The men train to "catch the bull". In bull fights, after the bull is stabbed and run down a group of guys have the difficult task of catching the animal. In the arena, one man stood in front and a group stood a few feet behind him in a single file line. The man in front yelled and the cow charged. Instead of fleeing, the man took the cow's impact fully in the stomach and grabbed it by the horns. The horns are wrapped in leather so the are a little less lethal, though they can still cause damage. The men in the group grabbed the cow and got it under their control. Once they had control, they set it lose and another group stepped up to practice catching the cow. Many guys were pushed to the muddy earth by the cow, rolled on by the animal, and basically trampled. Every time they got right back up and continued on trying to tackle the animal. Bull fighting starts after Easter so they only have a few more times to practice before encountering the real wild bull in the arena surrounded by anxious spectators. My host brother said he never wanted to be a bull fighter, because of the danger. Many men end up with permanent injuries from bull fighting. My host father said guys can start training at age 15. But little kids can also "bull" fight. He showed me a book of bull fighting and there were pictures of seven year olds catching calves. Watching was interesting, but I'm not going to have the urge to get in an arena with a wild bull to grab it by the horns anytime soon.

The Power of Teamwork

I apologize for not posting in a while. I forgot my blogger password then my internet was sketchy. This was written on February 12.
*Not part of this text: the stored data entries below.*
Calculations on AtO$_{2}$RaSb (space group Cmcm, No. 63) with r2SCAN+rVV10 yield a conduction-band effective mass along c of 0.60 m₀, an effective mass of electrons along the crystallographic a axis of 0.83 m₀ and an electron m* (∥ b) of 0.87 m₀.
With r2SCAN+rVV10, we obtain for ordered CaI$_{1.5}$Cl$_{0.5}$ (space group C2/m, No. 12) an electron m* (∥ b) of 0.49 m₀, an electron mass 6° off the ab-plane normal of 0.87 m₀ and an electron m* at 6° relative to the a axis of 2.0 m₀.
Simulation summary

| Formula | System | Theory | Remark | Result |
|---|---|---|---|---|
| amorphous InGaZnO₄ generated with a cooling rate of 3 K/ps | O atom (of a hydroxyl; neighbours Zn at 2.02 Å (which has 4 O), Ga at 2.16 Å (5 O), In at 2.32 Å (6 O); H at 0.991 Å; 0.99 Å from the defect) at interstitial H (charge +1; as a hydroxyl; nearest metals Zn at 2.4 Å, Zn at 2.5 Å, In at 2.6 Å, Ga at 2.9 Å and In at 3.0 Å), 1 eV broadening, energy scale calibrated to ZnO's measured peak | LAK with a full core hole on r2SCAN geometries | such values missed their lab check; a learned potential made the glass; includes a lasting rearrangement of the glass | oxygen K-edge XAS onset (0.25 Mb cross-section threshold) 533.67 eV; intensity-weighted mean energy of the O K-edge absorption (528–548 eV) 539.16 eV; energy position of peak 1 of 2 in the O K-edge X-ray absorption near-edge structure 535.3 eV; E_peak (O K-edge XAS, 2nd of 2 peaks) 539.2 eV |
| non-crystalline In–Ga–Zn oxide with [In]:[Ga]:[Zn] = 2:1:1 | O atom (of a hydroxyl; neighbours Zn at 1.97 Å (which has 4 O), Zn at 2.02 Å (4 O), In at 2.24 Å (6 O); H at 1.006 Å; 1.01 Å from the defect) at interstitial H (charge +1; as a hydroxyl; nearest metals Zn at 2.2 Å, Ga at 2.4 Å, Zn at 2.4 Å, In at 2.6 Å and In at 2.8 Å), 1 eV broadening, energy scale calibrated to ZnO's measured peak | LAK with a full core hole on r2SCAN geometries | such values missed their lab check; a learned potential made the glass | oxygen K-edge XAS onset (0.25 Mb cross-section threshold) 534.03 eV; intensity-weighted mean energy of the O K-edge absorption (528–548 eV) 539.42 eV; energy of the absorption maximum in the single-peaked O K-edge spectrum 539.3 eV |
| non-crystalline In–Ga–Zn oxide with [In]:[Ga]:[Zn] = 1:3:2 | O atom (neighbours Ga at 1.84 Å (which has 4 O), Ga at 1.85 Å (4 O), Zn at 1.97 Å (4 O)), defect-free, quenched sample 2, 1 eV broadening, energy scale calibrated to ZnO's measured peak | r2SCAN with a full core hole | such values missed their lab check; a learned potential made the glass | oxygen K-edge XAS onset (0.25 Mb cross-section threshold) 532.85 eV; intensity-weighted mean energy of the O K-edge absorption (528–548 eV) 538.38 eV; energy position of peak 1 of 2 in the O K-edge X-ray absorption near-edge structure 535.8 eV; E_peak (O K-edge XAS, 2nd of 2 peaks) 538.2 eV |
| amorphous Ga2O3 | O atom (neighbours Ga at 1.87 Å (which has 4 O), Ga at 1.91 Å (4 O), Ga at 1.93 Å (5 O); 2.3 Å from the defect) at an O vacancy (charge +2; the missing O was bonded to 3 Ga; nearest metals Ga at 2.0 Å, Ga at 2.1 Å, Ga at 2.7 Å, Ga at 3.0 Å and Ga at 3.0 Å), 1 eV broadening, energy scale calibrated to ZnO's measured peak | r2SCAN with half a core hole | such values missed their lab check; a learned potential made the glass | oxygen K-edge XAS onset (0.25 Mb cross-section threshold) 533.13 eV; intensity-weighted mean energy of the O K-edge absorption (528–548 eV) 539.14 eV; energy position of peak 1 of 3 in the O K-edge X-ray absorption near-edge structure 534.7 eV; E_peak (O K-edge XAS, 2nd of 3 peaks) 537.2 eV; hν at O K-edge XAS peak 3 of 3 543.4 eV |
| amorphous In-Zn-O with In:Zn = 1:1 | O atom (neighbours Zn at 1.94 Å (which has 4 O), In at 2.13 Å (6 O), In at 2.14 Å (6 O), Zn at 2.18 Å (5 O)), defect-free, quenched sample 2, 1 eV broadening, energy scale calibrated to ZnO's measured peak | r2SCAN with a full core hole | such values missed their lab check; a learned potential made the glass | oxygen K-edge XAS onset (0.25 Mb cross-section threshold) 531.41 eV; intensity-weighted mean energy of the O K-edge absorption (528–548 eV) 538.23 eV; energy position of peak 1 of 2 in the O K-edge X-ray absorption near-edge structure 533.0 eV; E_peak (O K-edge XAS, 2nd of 2 peaks) 538.2 eV |
| non-crystalline In–Ga–Zn oxide with [In]:[Ga]:[Zn] = 5:1:6 | O atom (of a hydroxyl; neighbours Zn at 2.05 Å (which has 4 O), In at 2.10 Å (6 O), In at 2.54 Å (6 O); H at 0.971 Å; 0.97 Å from the defect) at interstitial H (charge +1; as a hydroxyl; nearest metals Zn at 2.2 Å, Zn at 2.5 Å, In at 2.6 Å, In at 2.7 Å and Ga at 2.9 Å), 1 eV broadening, energy scale calibrated to ZnO's measured peak | LAK with a full core hole on r2SCAN geometries | such values missed their lab check; a learned potential made the glass | oxygen K-edge XAS onset (0.25 Mb cross-section threshold) 533.41 eV; intensity-weighted mean energy of the O K-edge absorption (528–548 eV) 538.97 eV; energy position of peak 1 of 2 in the O K-edge X-ray absorption near-edge structure 535.4 eV; E_peak (O K-edge XAS, 2nd of 2 peaks) 540.3 eV |
| amorphous In2O3 | O atom (neighbours In at 2.14 Å (which has 5 O), In at 2.14 Å (5 O), In at 2.15 Å (5 O), In at 2.23 Å (5 O)), defect-free, quenched sample 4, 1 eV broadening, energy scale calibrated to ZnO's measured peak | LAK with a full core hole on r2SCAN geometries | such values missed their lab check; a learned potential made the glass | oxygen K-edge XAS onset (0.25 Mb cross-section threshold) 531.47 eV; intensity-weighted mean energy of the O K-edge absorption (528–548 eV) 538.55 eV; energy position of peak 1 of 2 in the O K-edge X-ray absorption near-edge structure 533.2 eV; E_peak (O K-edge XAS, 2nd of 2 peaks) 538.8 eV |
| non-crystalline In–Ga–Zn oxide with [In]:[Ga]:[Zn] = 1:3:6 | O atom (neighbours Ga at 1.82 Å (which has 4 O), Ga at 1.84 Å (4 O), Zn at 2.12 Å (4 O); 2.24 Å from the defect) at an O vacancy (charge +2; the missing O was bonded to 1 Ga and 3 Zn; nearest metals Zn at 1.9 Å, Zn at 2.4 Å, Ga at 2.8 Å, Zn at 3.0 Å and Zn at 3.1 Å), 1 eV broadening, energy scale calibrated to ZnO's measured peak | LAK with a full core hole on r2SCAN geometries | such values missed their lab check; a learned potential made the glass | oxygen K-edge XAS onset (0.25 Mb cross-section threshold) 532.14 eV; intensity-weighted mean energy of the O K-edge absorption (528–548 eV) 538.64 eV; energy position of peak 1 of 4 in the O K-edge X-ray absorption near-edge structure 534.5 eV; E_peak (O K-edge XAS, 2nd of 4 peaks) 537.1 eV; hν at O K-edge XAS peak 3 of 4 538.3 eV; X-ray absorption peak energy Ep (O K edge, 4th of 4 peaks) 542.4 eV |
| non-crystalline In–Ga–Zn oxide with [In]:[Ga]:[Zn] = 4:2:3 | O atom (neighbours In at 2.10 Å (which has 6 O), In at 2.12 Å (6 O), In at 2.13 Å (6 O)), defect-free, quenched sample 1, 1 eV broadening, energy scale calibrated to ZnO's measured peak | r2SCAN with half a core hole | such values missed their lab check; a learned potential made the glass | oxygen K-edge XAS onset (0.25 Mb cross-section threshold) 531.38 eV; intensity-weighted mean energy of the O K-edge absorption (528–548 eV) 538.17 eV; energy position of peak 1 of 3 in the O K-edge X-ray absorption near-edge structure 533.3 eV; E_peak (O K-edge XAS, 2nd of 3 peaks) 538.4 eV; hν at O K-edge XAS peak 3 of 3 546.3 eV |
| non-crystalline In–Ga–Zn oxide with [In]:[Ga]:[Zn] = 3:1:2 | O atom (neighbours Zn at 1.89 Å (which has 4 O), Zn at 1.99 Å (5 O), In at 2.15 Å (5 O), In at 2.39 Å (4 O); 3.57 Å from the defect) at an O vacancy (charge 0; the missing O was bonded to 2 In and 1 Ga; nearest metals In at 1.7 Å, In at 1.9 Å, Ga at 2.3 Å, In at 3.3 Å and In at 3.7 Å), 1 eV broadening, energy scale calibrated to ZnO's measured peak | r2SCAN with a full core hole | such values missed their lab check; a learned potential made the glass; it may ionize in a larger cell | oxygen K-edge XAS onset (0.25 Mb cross-section threshold) 531.41 eV; intensity-weighted mean energy of the O K-edge absorption (528–548 eV) 538.54 eV; energy position of peak 1 of 3 in the O K-edge X-ray absorption near-edge structure 533.7 eV; E_peak (O K-edge XAS, 2nd of 3 peaks) 538.2 eV; hν at O K-edge XAS peak 3 of 3 540.6 eV |
| non-crystalline In–Ga–Zn oxide with [In]:[Ga]:[Zn] = 3:1:1 | O atom (neighbours Ga at 1.84 Å (which has 4 O), In at 2.12 Å (5 O), In at 2.15 Å (6 O)), defect-free, quenched sample 2, 1 eV broadening, energy scale calibrated to ZnO's measured peak | r2SCAN with a full core hole | such values missed their lab check; a learned potential made the glass | oxygen K-edge XAS onset (0.25 Mb cross-section threshold) 531.87 eV; intensity-weighted mean energy of the O K-edge absorption (528–548 eV) 538.49 eV; energy position of peak 1 of 4 in the O K-edge X-ray absorption near-edge structure 533.9 eV; E_peak (O K-edge XAS, 2nd of 4 peaks) 536.3 eV; hν at O K-edge XAS peak 3 of 4 541.6 eV; X-ray absorption peak energy Ep (O K edge, 4th of 4 peaks) 545.1 eV |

DFT results

formula, symmetry, functional, volume [A^3/atom]
GaZrSe, P4/nmm, SCAN, 19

With r²SCAN+rVV10, we obtain for the (010) surface of InAsSe3 (Cmc21) (ending in Se over Se and As) an outward displacement of the outermost Se atoms relative to the slab centre of -0.01 Å. Calculations on a Sn antisite on the Zr site (Sn_{Zr}) in SnZrS3 (Pnma) with r²SCAN+rVV10 with HSE06 band edges yield an ε(1-/0) − E_v of 1.24 eV, an E_c − ε(1-/0) of 0.29 eV, an ε(2-/1-) − E_v of 1.32 eV and an E_c − ε(2-/1-) of 0.21 eV.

On Wednesday my class had a big history test. History class was the last class that day. I had two periods of Portuguese class before. Usually on Wednesday I also have Sociology, but I had Sociology in place of Portuguese on Monday (The teachers switched times). So I had over three hours of Portuguese class on Wednesday. During the class, students were frantically skimming their history books and trying to get in some last minute cramming. Some of them mentioned that they wanted to get the test postponed. I thought the kids were kidding, but they said they could try to. During the break before history class, the entire class waited outside the teachers office for our history teacher. Our history teacher is very intimidating so the girls pushed the guys closest to the door. The teacher came out and a brave student explained that they weren't ready for the test and they needed more time to study. She looked really angry and said something in Portuguese to the class. A kid translated for me and the teacher said if we found a free classroom next Thursday, we could take the test then. Three minutes later, we had a room reserved from 5:00 to 6:30 p.m. I explained to the class that at my old school, if we had a test planned, we would take it on the day it was scheduled. Though, we never tried confronting the teacher before class started with every student from the class, not that I'm encouraging any deviant behavior... Teachers are a lot more flexible here. They don't assign much homework. I only have Sociology homework this week. But students have to study a lot more. Tests count for a large percentage of student's grades. Only my Psychology and Sociology tests have multiple choice questions along with many short answer questions. History tests have documents that you have to use to write essays (similar to DBQ essays). Students have to buy their own testing paper for every test that they purchase at the Papelaria in the school.

I do not have school on Monday, Tuesday, or Wednesday next week because it's Carnival. It's celebrated forty days before Easter, right before the start of Lent. People dress up and have parties. In Brazil it a much more important holiday. Here it just means no school and hanging out with friends. Lisbon, the capital of Portugal, is having many concerts over Carnival. Singer Joss Stone will be performing in Lisbon along with other bands. Happy Carnival!